Your job is to copy the data that follows exactly, every line included.

Collected material:
....
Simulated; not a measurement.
{"formula": "C20H26Cl4F2N8P4", "space_group": "P-1", "property": "band gap", "method": {"name": "HSE06, without phonons or spin–orbit coupling, but for the values that name the coupling", "program": "dft", "known_error": "In our tests on crystals of molecules or rare-gas atoms, HSE06's gap was 2 to 4.6 eV narrower than our G₀W₀'s and 3.8 narrower than one measured band gap, though 0.3 above one edge of absorption."}, "notes": ["Coordinates of k are in the reciprocal axes of the conventional cell."], "values": {"band_gap_eV": 4.8, "gap_type": "indirect", "valence_top_at": "zone-boundary point k = (0, 0.5, 0.5)", "conduction_bottom_at": "Γ", "least_direct_gap_eV": 4.84, "least_direct_gap_at": "zone-boundary point k = (0, 0.5, 0.5)", "band_gap_with_spin_orbit_eV": 4.8}, "structure": {"cell": {"a": 8.459, "b": 9.108, "c": 9.359, "alpha": 74.62, "beta": 71.58, "gamma": 87.51}, "sites": [["C", "2i", 0.0749, 0.2441, 0.264], ["C", "2i", 0.1223, 0.3805, 0.1205], ["C", "2i", 0.149, 0.9728, 0.3276], ["C", "2i", 0.1783, 0.4316, 0.5974], ["C", "2i", 0.2199, 0.4031, 0.7345], ["C", "2i", 0.2516, 0.5584, 0.4782], ["C", "2i", 0.3299, 0.5011, 0.7519], ["C", "2i", 0.361, 0.659, 0.4908], ["C", "2i", 0.3876, 0.4689, 0.8942], ["C", "2i", 0.3985, 0.63, 0.6295], ["H", "2i", 0.0601, 0.7781, 0.6885], ["H", "2i", 0.0197, 0.9295, 0.3826], ["H", "2i", 0.0351, 0.3867, 0.0543], ["H", "2i", 0.0926, 0.356, 0.583], ["H", "2i", 0.1206, 0.2639, 0.3556], ["H", "2i", 0.1213, 0.487, 0.1533], ["H", "2i", 0.1692, 0.301, 0.8271], ["H", "2i", 0.2002, -0.0132, 0.4177], ["H", "2i", 0.2194, 0.8877, 0.2736], ["H", "2i", 0.4186, 0.7551, 0.3929], ["H", "2i", 0.3917, 0.5754, 0.9263], ["H", "2i", 0.4844, 0.707, 0.6423], ["H", "2i", 0.4832, 0.5665, 0.1384], ["P", "2i", 0.3383, 0.1744, 0.0733], ["P", "2i", 0.3643, 0.9571, 0.8773], ["N", "2i", 0.1564, 0.1148, 0.2093], ["N", "2i", 0.2912, 0.3536, 0.0297], ["N", "2i", 0.3768, 0.1028, 0.9288], ["N", "2i", 0.4898, 0.155, 0.1452], ["Cl", "2i", 0.1485, 0.8315, 0.013], ["Cl", "2i", 0.3198, 0.023, 0.668], ["F", "2i", 0.2172, 0.5847, 0.3413]], "relaxed_in": "r²SCAN+rVV10", "starting_structure": "a measured one from the Crystallography Open Database"}, "ground_state": {"method": "r²SCAN+rVV10", "program": "dft", "energy_above_hull_meV_per_atom": 226, "band_gap_eV": 3.8, "magnetic_order": "none"}, "notes_on_the_results": {"notes": ["Spin–orbit coupling doesn't change the gap in r²SCAN on this structure, and so is taken not to change HSE06's.", "The remaining notes are on the crystal's structure and ground state.", "Its volume ends 5% smaller than in the measured structure from which it began. The calculation leaves out thermal and zero-point expansion."]}, "run_times": {"this_property": ["HSE06 single point with band energies (64 atoms, 8 k-points, bands at 5 k-points): 44 s on 32 vCPUs (Intel Xeon).", "r²SCAN single point, 2 runs (64 atoms): 19 s (18 k-points) and 48 s (64 k-points) on 16 vCPUs (Intel Xeon).", "r²SCAN single point with band energies, 2 runs (64 atoms, 18 k-points): 38 s (bands at 46 k-points) and 42 s (bands at 76 k-points) on 16 vCPUs (Intel Xeon).", "r²SCAN+SOC single point with band energies (64 atoms, 18 k-points, with a search for the band edges over many further k-points): 51 s on 16 vCPUs (Intel Xeon).", "Together these used 76 vCPU-minutes.", "Of these, the runs added for a study of the band edges with spin–orbit coupling (methods run: r²SCAN, r²SCAN+SOC) used 53 vCPU-minutes.", "A calculation may also rest on runs that weren't added for it."]}}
12.481], [1.36, 3.271, 14.035], [-3.102, 5.431, 14.004], [-2.736, 10.372, 14.059], [-0.921, 1.926, 14.131], [-0.818, 6.754, 14.11], [-5.038, 9.067, 14.153], [-0.857, 4.341, 15.385], [-2.921, 7.917, 15.409], [1.249, 0.77, 15.432], [3.574, 2.104, 15.566], [1.469, 5.699, 15.528], [-0.582, 9.256, 15.538], [-0.722, 6.808, 16.95], [-2.78, 10.387, 16.955], [1.359, 3.222, 16.941], [-3.046, 5.465, 16.924], [-5.113, 9.038, 16.99], [-0.976, 1.878, 16.964], [-0.588, 9.269, 18.433], [3.559, 2.096, 18.444], [1.482, 5.69, 18.401], [-2.919, 7.925, 18.387], [1.232, 0.749, 18.384], [-0.847, 4.347, 18.357], [-3.055, 5.467, 19.857], [-5.114, 9.043, 19.905], [-0.97, 1.867, 19.861], [-0.73, 6.816, 19.873], [-2.787, 10.39, 19.907], [1.361, 3.206, 19.865]]}}], "notes_on_the_results": {"notes": ["the search could add or remove atoms at the chemical potentials given, as if from a reservoir, and the interface energy includes what that gained; had the two crystals been their only source, with pure elements left over, the same cells would give 2.08 J/m², or less if those elements reacted in turn"]}, "run_times": ["structure search with the learned potential PET-MAD, 3 runs (76 to 241 atoms): 316 to 724 s each on 16 vCPUs (Intel Xeon).", "r²SCAN relaxation in our DFT code, 2 runs (198 to 241 atoms): 175 to 829 s each on 16 vCPUs (AMD EPYC, Intel Xeon).", "r²SCAN single point in our DFT code (241 atoms): 802 s on 16 vCPUs (AMD EPYC).", "r²SCAN single point in our DFT code (198 atoms): 147 s on 16 vCPUs (Intel Xeon)."]}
....
Written response:
Simulated; not a measurement.
{"formula": "C20H26Cl4F2N8P4", "space_group": "P-1", "property": "band gap", "method": {"name": "HSE06, without phonons or spin–orbit coupling, but for the values that name the coupling", "program": "dft", "known_error": "In our tests on crystals of molecules or rare-gas atoms, HSE06's gap was 2 to 4.6 eV narrower than our G₀W₀'s and 3.8 narrower than one measured band gap, though 0.3 above one edge of absorption."}, "notes": ["Coordinates of k are in the reciprocal axes of the conventional cell."], "values": {"band_gap_eV": 4.8, "gap_type": "indirect", "valence_top_at": "zone-boundary point k = (0, 0.5, 0.5)", "conduction_bottom_at": "Γ", "least_direct_gap_eV": 4.84, "least_direct_gap_at": "zone-boundary point k = (0, 0.5, 0.5)", "band_gap_with_spin_orbit_eV": 4.8}, "structure": {"cell": {"a": 8.459, "b": 9.108, "c": 9.359, "alpha": 74.62, "beta": 71.58, "gamma": 87.51}, "sites": [["C", "2i", 0.0749, 0.2441, 0.264], ["C", "2i", 0.1223, 0.3805, 0.1205], ["C", "2i", 0.149, 0.9728, 0.3276], ["C", "2i", 0.1783, 0.4316, 0.5974], ["C", "2i", 0.2199, 0.4031, 0.7345], ["C", "2i", 0.2516, 0.5584, 0.4782], ["C", "2i", 0.3299, 0.5011, 0.7519], ["C", "2i", 0.361, 0.659, 0.4908], ["C", "2i", 0.3876, 0.4689, 0.8942], ["C", "2i", 0.3985, 0.63, 0.6295], ["H", "2i", 0.0601, 0.7781, 0.6885], ["H", "2i", 0.0197, 0.9295, 0.3826], ["H", "2i", 0.0351, 0.3867, 0.0543], ["H", "2i", 0.0926, 0.356, 0.583], ["H", "2i", 0.1206, 0.2639, 0.3556], ["H", "2i", 0.1213, 0.487, 0.1533], ["H", "2i", 0.1692, 0.301, 0.8271], ["H", "2i", 0.2002, -0.0132, 0.4177], ["H", "2i", 0.2194, 0.8877, 0.2736], ["H", "2i", 0.4186, 0.7551, 0.3929], ["H", "2i", 0.3917, 0.5754, 0.9263], ["H", "2i", 0.4844, 0.707, 0.6423], ["H", "2i", 0.4832, 0.5665, 0.1384], ["P", "2i", 0.3383, 0.1744, 0.0733], ["P", "2i", 0.3643, 0.9571, 0.8773], ["N", "2i", 0.1564, 0.1148, 0.2093], ["N", "2i", 0.2912, 0.3536, 0.0297], ["N", "2i", 0.3768, 0.1028, 0.9288], ["N", "2i", 0.4898, 0.155, 0.1452], ["Cl", "2i", 0.1485, 0.8315, 0.013], ["Cl", "2i", 0.3198, 0.023, 0.668], ["F", "2i", 0.2172, 0.5847, 0.3413]], "relaxed_in": "r²SCAN+rVV10", "starting_structure": "a measured one from the Crystallography Open Database"}, "ground_state": {"method": "r²SCAN+rVV10", "program": "dft", "energy_above_hull_meV_per_atom": 226, "band_gap_eV": 3.8, "magnetic_order": "none"}, "notes_on_the_results": {"notes": ["Spin–orbit coupling doesn't change the gap in r²SCAN on this structure, and so is taken not to change HSE06's.", "The remaining notes are on the crystal's structure and ground state.", "Its volume ends 5% smaller than in the measured structure from which it began. The calculation leaves out thermal and zero-point expansion."]}, "run_times": {"this_property": ["HSE06 single point with band energies (64 atoms, 8 k-points, bands at 5 k-points): 44 s on 32 vCPUs (Intel Xeon).", "r²SCAN single point, 2 runs (64 atoms): 19 s (18 k-points) and 48 s (64 k-points) on 16 vCPUs (Intel Xeon).", "r²SCAN single point with band energies, 2 runs (64 atoms, 18 k-points): 38 s (bands at 46 k-points) and 42 s (bands at 76 k-points) on 16 vCPUs (Intel Xeon).", "r²SCAN+SOC single point with band energies (64 atoms, 18 k-points, with a search for the band edges over many further k-points): 51 s on 16 vCPUs (Intel Xeon).", "Together these used 76 vCPU-minutes.", "Of these, the runs added for a study of the band edges with spin–orbit coupling (methods run: r²SCAN, r²SCAN+SOC) used 53 vCPU-minutes.", "A calculation may also rest on runs that weren't added for it."]}}
12.481], [1.36, 3.271, 14.035], [-3.102, 5.431, 14.004], [-2.736, 10.372, 14.059], [-0.921, 1.926, 14.131], [-0.818, 6.754, 14.11], [-5.038, 9.067, 14.153], [-0.857, 4.341, 15.385], [-2.921, 7.917, 15.409], [1.249, 0.77, 15.432], [3.574, 2.104, 15.566], [1.469, 5.699, 15.528], [-0.582, 9.256, 15.538], [-0.722, 6.808, 16.95], [-2.78, 10.387, 16.955], [1.359, 3.222, 16.941], [-3.046, 5.465, 16.924], [-5.113, 9.038, 16.99], [-0.976, 1.878, 16.964], [-0.588, 9.269, 18.433], [3.559, 2.096, 18.444], [1.482, 5.69, 18.401], [-2.919, 7.925, 18.387], [1.232, 0.749, 18.384], [-0.847, 4.347, 18.357], [-3.055, 5.467, 19.857], [-5.114, 9.043, 19.905], [-0.97, 1.867, 19.861], [-0.73, 6.816, 19.873], [-2.787, 10.39, 19.907], [1.361, 3.206, 19.865]]}}], "notes_on_the_results": {"notes": ["the search could add or remove atoms at the chemical potentials given, as if from a reservoir, and the interface energy includes what that gained; had the two crystals been their only source, with pure elements left over, the same cells would give 2.08 J/m², or less if those elements reacted in turn"]}, "run_times": ["structure search with the learned potential PET-MAD, 3 runs (76 to 241 atoms): 316 to 724 s each on 16 vCPUs (Intel Xeon).", "r²SCAN relaxation in our DFT code, 2 runs (198 to 241 atoms): 175 to 829 s each on 16 vCPUs (AMD EPYC, Intel Xeon).", "r²SCAN single point in our DFT code (241 atoms): 802 s on 16 vCPUs (AMD EPYC).", "r²SCAN single point in our DFT code (198 atoms): 147 s on 16 vCPUs (Intel Xeon)."]}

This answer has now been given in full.